Oil prices have dropped due to massive weekly gasoline and distillate stock builds, which overshadowed a larger-than-expected crude stock draw. Brent crude settled down 66 cents, or 0.8%, to $77.59 during the session, while US West Texas Intermediate crude futures settled down 51 cents, or 0.7%, to $72.19.
Low fuel demand and large inventory increases in data from the US Energy Information Administration weighed on prices. Gasoline stocks rose by 10.9 million barrels to 237 million barrels, their highest week-on-week rise in over 30 years.

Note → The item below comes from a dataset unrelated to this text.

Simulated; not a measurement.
{"formula": "Cd4BeSe5", "space_group": "I-4", "property": "point defect", "of": {"defect": "N on Se's site", "site": ["Se", "8g", 0.085, 0.8198, 0.7844]}, "method": {"name": "HSE06 supercell at one k-point, with the atoms held where r²SCAN+rVV10 left them after a search in PBEsol, and corrected for its size", "program": "VASP 6.6.1, with our DFT code for the band gap and the permittivities, and pydefect 0.10.1 for the correction"}, "notes": ["Only the nearest neighbours are listed, so longer bonds may be left out.", "The remaining notes are on the crystal's structure and ground state.", "The gap in r²SCAN+rVV10 is typically 20 to 30% too narrow, by our tests."], "caution": "Some of these results are doubtful; see the notes after them.", "structure": {"cell": {"a": 9.291, "c": 5.929}, "sites": [["Cd", "8g", 0.1036, 0.2903, 0.4995], ["Be", "2a", 0, 0, 0], ["Se", "2c", 0, 0.5, 0.25], ["Se", "8g", 0.085, 0.8198, 0.7844]], "relaxed_in": "r²SCAN+rVV10", "starting_structure": "a calculated one, made by putting other elements into a structure from the Materials Project or the Crystallography Open Database and relaxing it with the learned potential PET-OMat"}, "values": {"host_band_gap_eV": 1.97, "stable_charges": [1, -1], "transition_levels": [{"charges": "+1/-1", "above_valence_band_eV": 0.35, "below_conduction_band_eV": 1.63}]}, "ground_state": {"method": "r²SCAN+rVV10", "program": "our DFT code", "energy_above_hull_meV_per_atom": 15, "magnetic_order": "none"}, "notes_on_the_results": {"notes": ["Charges from +1 to −1 were calculated, in a supercell of 50 atoms whose images lie 11.0 Å apart. There, at one mean-value k-point, away from Γ, VASP relaxed ten defect structures with PBEsol, and then, with r²SCAN+rVV10, the best at each charge that the defect held. A relaxation stops, often at its first step in the second functional, once it is predicted to gain under 4 meV more in the first or 8 meV in the second, and that gain is counted. One that runs out of steps may have up to 50 meV left. The size correction (after Kumagai and Oba) uses a static permittivity of 9.7 to 9.8 by axis. Of two sites it is on the one that is lowest at a charge of −1, by 0.53 eV in PBEsol. Its other charges were started only there, and on another site its levels may differ.", "VASP then ran HSE06 on three of the defect's structures and on the perfect cell, with the atoms held. Those are the states that were stable in r²SCAN or might become so, and the hybrid hasn't tested any other charge. The valence-band top is the perfect cell's highest level, moved by r²SCAN's step from its k-point to the true top, and the gap of 2.0 eV is HSE06's by our DFT code.", "As the Fermi level rises through the gap, the defect's charge goes from +1 to −1. (+1/−1) lies 0.35 eV above the valence-band top and 1.63 eV below the conduction-band bottom. It takes more than one electron at once (negative U), and there the charge 0 lies 0.26 eV higher by a hydrogen-like estimate.", "Counting from the valence-band top, the study from r²SCAN+rVV10's energies, in the same gap, has (+1/−1) at 0.13 eV.", "At a charge of −1, it has 1 Be at 1.62 Å and 3 Cd at 2.20 Å, where Se had 1 Be at 2.25 Å and 3 Cd at 2.64 Å. At a charge of +1, it has 1 Be at 1.64 Å, 1 Se at 1.99 Å and 2 Cd at 2.27 Å, where Se had 1 Be at 2.25 Å and 3 Cd at 2.64 Å (of which 1 Cd is now 4.26 Å away), and lies 0.9 Å off the site, and one Se atom has moved 0.9 Å towards the defect's site."], "on_the_method": {"known_error": "Only two deep acceptors' levels were checked, which were 0.06 and 0.13 eV deeper than measured."}}, "run_times": {"this_property": ["Our DFT code, r²SCAN single point, 2 runs (10 atoms): 8 s (32 k-points) and 23 s (160 k-points) on 4 vCPUs (AMD EPYC).", "Our DFT code, r²SCAN single point with band energies, 2 runs (10 atoms, 32 k-points): 9 s (bands at 3 k-points) and 19 s (bands at 42 k-points) on 4 vCPUs (AMD EPYC).", "Our DFT code, HSE06 single point (10 atoms, 45 k-points): 55 s on 16 vCPUs (AMD EPYC).", "Our DFT code, r²SCAN single point with band energies (10 atoms, 5×5×5 k-mesh, bands at 4 k-points): 18 s on 4 vCPUs (AMD EPYC).", "Our DFT code, r²SCAN DFPT Γ-point phonons, permittivity and Born charges with their ground state (10 atoms, 81 k-points, 192-point k-mesh for the density and further k-points of its own for the field's response): 1.8 min on 16 vCPUs (AMD EPYC).", "pydefect, finite-size charge corrections, 17 runs: 2 to 4 s each on 4 vCPUs (AMD EPYC), summing to 40 s.", "Its runs, timed or not, include those on the perfect crystal, and the semilocal search for the defect's structures."]}}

Distillate stocks rose by 10.1 million barrels to 125.9 million barrels, with distillate product supplied falling to its lowest level since 1999. The key Northeast region is still indicating relatively mild temperatures, likely limiting diesel gains. Crude inventories drew by 5.5 million barrels in the week, largely due to shipping disruptions in the Red Sea.
The situation in the Red Sea has forced refiners and buyers of crude oil to go to the United States rather than sail around the Horn of Africa. Downbeat economic data sent prices lower earlier in the session, with Eurozone business activity shrinking in December and German inflation rising.
Both oil benchmarks gained about 3% on Wednesday, and oil found support from American Petroleum Institute data showing crude stocks fell by 7.4 million barrels, double the expected drawdown.